Historical Context of Supply and Demand

  • 1980s Bubble: Corporates and financial institutions, including banks, were major net buyers until the bubble burst in 1990.
  • 1990s–2000s: Corporate pension funds became significant equity investors due to raised retirement ages and eased investment regulations.
  • Late 1990s–2010s: Foreign investors grew their holdings substantially, increasing Japan’s exposure to international capital flows.
  • 2010s–early 2020s: The Bank of Japan’s unprecedented monetary easing and large-scale ETF purchases propped up the market.
  • Since 2022: Nonfinancial corporations have become the largest net equity buyers, steadily unwinding cross-shareholdings and increasing buybacks.

Cross-Shareholdings and Buybacks

  • Broadly defined cross-shareholding ratios have steadily fallen, currently around 8% and declining by about 0.3–0.5 percentage points per year.
  • Annual share buybacks now exceed the pace of cross-shareholding unwinding, equating to about 1–1.5% of market capitalization.
  • This signals a net reduction in the total number of shares outstanding, improving capital efficiency and market attractiveness.

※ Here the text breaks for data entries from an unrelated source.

First-principles data

TaVSe₄ [P6̄m2, no. 187], under biaxial strain of -1.6% in the (0001) plane by PBE+D3(BJ) => DOS near EF (about ±0.2 eV) 0.631 states/eV per atom, spin polarization near the Fermi level -18.61 %, largest on-site spin moment 0.786 μ_B, strain-induced change in total energy 6.837 meV per atom, mean in-plane stress σ∥ (positive = tensile) -3.361 GPa
SnSTe, 2D form, biaxial strain ε∥ = +0.5% by DFT (LDA) (remark: doubtful) => DOS near EF (about ±0.2 eV) 0.261 states/eV per atom
PdCo₃ [C2/m, no. 12], magnetic ordering: ferromagnetic by DFT (r2SCAN) => DOS near EF (about ±0.2 eV) 0.788 states/eV per atom, average vF 3.813 10⁵ m/s, spin polarization near the Fermi level -68.75 %, largest on-site spin moment 1.953 μ_B
Ti₂HfMg [Pmm2, no. 25], P = 8 GPa by DFT-PBEsol => DOS near EF (about ±0.2 eV) 1.238 states/eV per atom
InCoFe₂ [P4/mmm, no. 123] by DFT-PBE => DOS near EF (about ±0.2 eV) 0.831 states/eV per atom, average vF 2.331 10⁵ m/s, spin polarization near the Fermi level -64.35 %, VRH shear modulus G 56.28 GPa, Young's modulus E in the Hill approximation 149.6 GPa, C11 180.8 GPa
WNbS₄, 2D form, biaxial strain ε∥ = +4% by GFN1-xTB (tight binding) => DOS near EF (about ±0.2 eV) 0.939 states/eV per atom, strain-induced change in total energy 28.93 meV per atom, mean in-plane stress (σxx + σyy)/2 (negative in compression) 3.375 N/m
2H-tantalum(IV) selenide [P6₃/mmc, no. 194] by r2SCAN+D3(BJ) => DOS near EF (about ±0.2 eV) 0.765 states/eV per atom, energy relative to the R3m phase 2.48 meV per atom
InTaCSn [P3m1, no. 156], P = 0.5 GPa by DFT-PBE => DOS near EF (about ±0.2 eV) 0.451 states/eV per atom, average vF 3.693 10⁵ m/s
δ-CuTi, uniaxial ε_[100] = +3.6%, ε⊥ = 0 by DFT-PBEsol => DOS near EF (about ±0.2 eV) 1.291 states/eV per atom, average vF 3.713 10⁵ m/s, strain-induced change in total energy 6.881 meV per atom, uniaxial normal stress (compression negative) 4.493 GPa
SbVSe₄ [P6̄m2, no. 187], ε_biax = +2% in the (0001) plane, all other strains zero by DFT (LDA) => DOS near EF (about ±0.2 eV) 0.501 states/eV per atom, spin polarization near the Fermi level -23.48 %, largest on-site spin moment 1.155 μ_B
SnVSe₄, 2D form, biaxial strain ε∥ = +0.75% by optB86b-vdW => DOS near EF (about ±0.2 eV) 0.503 states/eV per atom, spin polarization near the Fermi level 58.29 %, largest on-site spin moment 0.939 μ_B
SnWS₃Se [P3m1, no. 156] by rev-vdW-DF2 => DOS near EF (about ±0.2 eV) 0.232 states/eV per atom
NbCs₂F₆ [P3̄m1, no. 164] by DFT-PBEsol => DOS near EF (about ±0.2 eV) 1.138 states/eV per atom
PdFeB₂ [Pmc2₁, no. 26], at the lattice parameters of FeCoB₂ by DFT (LDA) (remark: doubtful) => DOS near EF (about ±0.2 eV) 0.137 states/eV per atom
rock-salt indium monophosphide [Fm3̄m, no. 225] by PBE+SOC => DOS near EF (about ±0.2 eV) 0.529 states/eV per atom, average vF 7.244 10⁵ m/s
InSc₂BiN₄ [P4/mmm, no. 123], under biaxial strain of +1% in the (001) plane by DFT (LDA) => DOS near EF (about ±0.2 eV) 0.120 states/eV per atom
SnPb₃O [Pm3̄m, no. 221] by WC (remark: doubtful) => DOS near EF (about ±0.2 eV) 0.210 states/eV per atom
Nb3Sb [Pm-3n], -1% biaxial strain in the (111) plane by r2SCAN+rVV10 => DOS near EF (about ±0.2 eV) 0.505 states/eV per atom
Sn₂Cu₂AuNi₃ [Pm, no. 6] by revPBE => DOS near EF (about ±0.2 eV) 0.566 states/eV per atom
MoTiHfN₃ [P3m1, no. 156] by PW91 => DOS near EF (about ±0.2 eV) 0.519 states/eV per atom
NbTa₂ZrN₄ [Cmmm, no. 65] by DFT (r2SCAN) => DOS near EF (about ±0.2 eV) 0.371 states/eV per atom
Al₂NiPt [Pmn2₁, no. 31], [010] axis strained uniaxially by -4.5% by DFT-PBE => DOS near EF (about ±0.2 eV) 0.344 states/eV per atom, strain-induced change in total energy 10.40 meV per atom, uniaxial normal stress (compression negative) -4.533 GPa
TiTaRuCo5 [Pmm2], -1% biaxial strain in the (100) plane by DFT (r2SCAN) => DOS near EF (about ±0.2 eV) 0.978 states/eV per atom, strain-induced change in total energy 3.148 meV per atom, mean in-plane stress σ∥ (positive = tensile) -4.017 GPa
hexagonal magnesium diboride by PW91 => DOS near EF (about ±0.2 eV) 0.235 states/eV per atom, average vF 8.291 10⁵ m/s, Drude ħω_p (rms average over x, y and z) 7.014 eV, unscreened plasma energy in the basal plane 7.126 eV, intraband plasma energy for polarisation parallel to the c axis 6.783 eV, directionally averaged resistivity–mean free path product 9.105 10⁻¹⁶ Ω m²; vs measured: plasma energy = 6.3 eV (in the basal plane, 295 K, ellipsometry and reflectivity), plasma energy = 6.3 eV (roughly, along c, from the spectral weight below 1.7 eV, at room temperature, by ellipsometry and reflectivity, on a single crystal)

Growing Investor Base and Market Attractiveness

  • Activist funds are increasing exposure, owning nearly 1% of total market cap, contributing to enhanced corporate governance and M&A activity.
  • Japanese households and investment trusts are shifting from cash and deposits to equities, supported by expanded tax-advantaged schemes like NISA, with net equity purchases exceeding ¥1 trillion since early 2024.
  • Nonfinancial corporations maintain high shareholder returns through dividends and buybacks, driving earnings per share growth.

Outlook: Tight Equity Supply

  • Given abundant corporate cash, higher after-tax profits, undervaluation perceptions, and pressure from shareholders and regulators, share buybacks are expected to remain elevated in 2025, forecast at ¥17.5–18.5 trillion.
  • The continued reduction in share supply amid stable or growing demand from institutional investors, households, and activists suggests a structural tightening of Japan’s equity market.
  • This dynamic supports potential upward pressure on stock prices and improved market liquidity and efficiency.

Conclusion

Japan’s equity market is undergoing a fundamental structural change — shares are literally disappearing through buybacks and unwinding of entrenched cross-shareholdings. This evolution enhances capital discipline, supports higher shareholder returns, and improves the attractiveness of Japanese stocks for both domestic and global investors.

As supply tightens and demand strengthens, Japan may enter a new investment era marked by greater market efficiency and renewed interest from a diverse investor base.